Joel Tan (陈文传) , a Singaporean playwright talks to Xindi Wei about how ordinary people deal with political pressure and authoritarianism in No Particular Order, now running at Theatre503.
“I feel like we slip into authoritarianism very insidiously. You just never know and I want to challenge the idea of conflict and instability; and that oppression is something that is a kind of far-away, non-white thing”, said Joel Tan in an exclusive interview with Resonate.
Joel was talking about his written drama, ‘No Particular Order’, told from an unnamed place and spanning 320 years that delivers snapshots of both a recognisable world and visions of the future.
Through the lives of ordinary people, such as ornithologists, bureaucrats, soldiers, and tour guides, the play explores and exposits what it feels like to live under a tremendous will-to-power.
Growing up in Singapore, Joel said he was familiar with the kind of “crushing authoritarianism” constantly in the air. He said: “I think historically we never seem to be able to shake off this kind of oppression or political greed or shake off the desire to claim more and more power and it’s something that seems to live with us across the ages.
“I wanted to write a play that explored and lamented against that.”
Joel said he wanted the play to gesture towards various realities, that even though he came from a place and is living in a specific place, the scenes he wrote were in a “deliberately unspecific way”.
He said: “I wanted the play to speak to various kinds of social and political contexts from all sorts of places, not just Singapore.

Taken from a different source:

3.125673, 14.066031], [3.496674, 4.676368, 14.622311], [1.753294, 6.227187, 15.502677], [1.753276, 3.922418, 16.301848], [3.513295, 5.479064, 17.026273], [5.267073, -0.790356, 17.827973], [1.757495, 1.580782, 0.845627], [3.510139, 3.130951, 1.557406], [3.509922, 0.817488, 2.386531], [1.750823, 2.38899, 3.235709], [3.509941, 3.945487, 3.773511], [1.752895, 5.518504, 12.983657], [1.753001, 3.150944, 11.871516], [3.519018, 4.696609, 11.357472], [3.50398, 2.334289, 10.487469], [1.753067, 3.956237, 9.647176], [1.753126, 1.579445, 8.905162], [3.510254, 3.135617, 8.170765], [1.753511, 4.760927, 7.330848], [1.753373, 2.394923, 6.472365], [3.510643, 3.952553, 5.953224], [3.509875, 1.550817, 4.858331], [3.452655, 7.028045, 14.073609], [5.266987, 0.734933, 14.525617], [3.498274, 2.337081, 15.482841], [3.492562, -0.000435, 16.316435], [5.267044, 1.56211, 17.054388], [-0.001101, 3.140991, 17.839021], [3.510044, 5.509871, 0.831299], [5.269845, 7.057638, 1.552059], [5.268629, 4.745739, 2.384224], [3.509872, 6.318381, 3.240554], [5.268623, 0.015582, 3.77489], [3.464964, 1.62531, 12.946555], [3.51974, 7.073862, 11.885198], [5.266812, 0.769483, 11.290282], [5.26678, 6.256683, 10.499952], [3.507715, 0.022385, 9.648312], [3.50931, 5.506863, 8.91702], [5.2674, 7.061228, 8.178736], [3.511299, 0.830929, 7.33235], [3.510231, 6.322392, 6.479053], [5.266531, 0.021149, 5.95588], [5.266314, 5.479525, 4.858885], [5.26714, 3.170572, 14.052142], [0.009983, 4.6766, 14.622918], [5.267077, 6.225278, 15.45397], [5.267102, 3.93852, 16.30411], [-0.00682, 5.479256, 17.026457], [1.753086, -0.782131, 17.83374], [5.26259, 1.580709, 0.845658], [-0.003844, 3.127798, 1.550984], [-0.003688, 0.816261, 2.378545], [5.269169, 2.388872, 3.236145], [-0.003642, 3.943471, 3.776779], [5.266947, 5.525648, 12.985131], [5.266728, 3.124912, 11.871024], [-0.01299, 4.696626, 11.357153], [0.002133, 2.334038, 10.488044], [5.266998, 3.953189, 9.650419], [5.267237, 1.582173, 8.907649], [-0.003603, 3.135362, 8.171117], [5.26711, 4.761373, 7.331844], [5.26758, 2.39496, 6.469671], [-0.003673, 3.95411, 5.954669], [-0.002929, 1.549279, 4.860554], [0.053945,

It speaks to the contemporary moment, but it could easily speak to various sorts of conflicts that have happened in the east of Europe, or the Middle East.”
He went on: “I wouldn’t want it to be specifically any place because I feel like one of the traps we sort of fall into especially in this part of the world, that ‘this kind of stuff happens like far away, or it’s a distant reality’.”
When asked about whether there was any moment in his play that was especially touching, Joel said it was the very simple human things that resonated with him. “There’s a scene where a man is buying groceries in a supermarket, and outside something scary is happening and I just found that like little moments like that very touching, you know, the desire to kind of hold on to normalcy.”
Joel added: “I hope audiences will have a sense of our shared human heritage living under power and what it means to love, rebel, make art and to be kind in spite of it all.”
The production runs from 31 May to 18 June in Theatre 503 in London and will be available to livestream on 21 June.